Zim among worst investment destinations

HARARE - Zimbabwe has been ranked among the worst economies for investments flowing into the Africa.

The southern African country was ranked 37 out of 54 countries by the latest Africa Investment Index 2016 by Quantum Global’s independent research arm, Quantum Global Research Lab published on Wednesday.

Quantum Global is an international group of companies active in the areas of private equity investments, investment management as well as macroeconomic research and econometric modelling.

The Index was constructed from macroeconomic and financial indicators and the World Bank Group’s Ease of Doing Business Indicators, and also averages the country’s macroeconomic and financial indicators rankings on the six different factors.

Zimbabwe received the number 37 ranking on the Index because it scored badly on the growth factor of GDP, ease of doing business in the country and significant population.

Botswana was named the most attractive economy in Africa, scoring highly based on a range of factors that include improved credit rating, current account ratio, import cover and ease of doing business.
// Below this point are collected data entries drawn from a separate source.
Simulation summary

Crystal & Symmetry & System & Theory & Remark & Result & expt. \\
\hline
triclinic Cu1 Mn1 O2 & P-1 & -1.5% uniaxial strain parallel to [001] & PBE & - & highest spin magnetic moment among all atomic sites 3.552 μB; E$_{strain}$ 1.265 meV atom⁻¹; longitudinal stress in uniaxial tension (+) or compression (−) -2.095 GPa & unstrained Cu1 Mn1 O2 (triclinic low-temperature crednerite (C-1 setting), P-1): ordered moment 3.03 μB (for Mn, 4 K, neutron powder diffraction) \\
monoclinic copper(II) diselenite & C2/c & biaxially strained by -1.5% in the (010) plane & LDA+U & not the ground state & highest spin magnetic moment among all atomic sites 0.000 μB & CuSe2O5 (C2/c): ordered moment 0.52 μB (for Cu, at 6 K, by neutron diffraction, on a single crystal) \\
orthorhombic B4 Lu1 Ni1 & Pbam & - & PBE & - & highest spin magnetic moment among all atomic sites 0.000 μB & - \\
VMnFe4 & P-6m2 & - & rev-vdW-DF2 & doubtful & highest spin magnetic moment among all atomic sites 2.807 μB & - \\
monoclinic Al8 Cr3 Li1 O17 & Cm & - & r2SCAN & - & highest spin magnetic moment among all atomic sites 2.830 μB & - \\
Ta3VS10 & P4mm & at 3 GPa & vdW-DF-cx & doubtful & highest spin magnetic moment among all atomic sites 0.318 μB & - \\
hexagonal Ce1 Zn5 & P6/mmm & biaxially strained by -1.2% in the (11-20) plane & RPBE+D3 & - & highest spin magnetic moment among all atomic sites 0.651 μB & - \\
monoclinic Co1 Fe5 Si5 & C2/m & - & PBE & - & highest spin magnetic moment among all atomic sites 1.760 μB & - \\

Morocco was ranked second on the Index based on its increasing solid economic growth, strategic geographic positioning, increased foreign direct investment, import cover ratio, and an overall favourable business environment.

Egypt was ranked third due to an increased foreign direct investment and real interest rates, and a growing urban population, while Zambia was the fifth country on the list due to its significant domestic investment and access money supply.

According to the report, the top five African investment destinations attracted an overall foreign direct investment of $13,6 billion. Head of Quantum Global Research Lab, Mthuli Ncube, said Africa offered significant opportunities to invest in non-commodities sectors such as financial services, construction and manufacturing amongst others.

Ncube also pointed to structural reforms and greater private sector involvement as crucial factors to unlocking Africa’s true potential.

“Despite considerable external challenges and the fall in oil prices, many of the African nations are demonstrating an increased willingness to achieve sustainable growth by diversifying their economies and introducing favourable policies to attract inward investments,” Ncube said.

“Botswana is a case in example – its strategic location, skilled workforce and a politically stable environment have attracted the attention of international investors leading to a significant influx of FDI.”

Comments (1)

It is the worst I hve seen. I am just an upstart business but to break into the market is a problem. This gvt says its pushing to help SMEs but it appears the SMEs they speak of are just vendors who are siphoning USD to neoghbouring countries in exchange of goods like second hand clothes, washing powders and other perishables.I am into ICT and also registered with SPB but whenever gvt insitutions flight tenders they look at big corporates that is why they speak of you providing 5 000 dollar bonds or non refundable $280 paid to SPB and most of the time you lose out to the big guns with $5000 dollar bonds because they also can pass the envlope under the desk. So what do you do, you try outside the country and you see you can win some tenders without conditions. My branch in Botswana and Zambia is doing well and I am thinking of relocating there because here without connections you cannot break in. A gvt institution tender is flighted just for procedure when they already have a supplier they have approved and the rest are for siphoning the hadworked $280 dollars. I have proof of what I have done well in the industry but there is no way I can spend money on a done deal. So those who can grease hands win and not many investors want that so we opt out.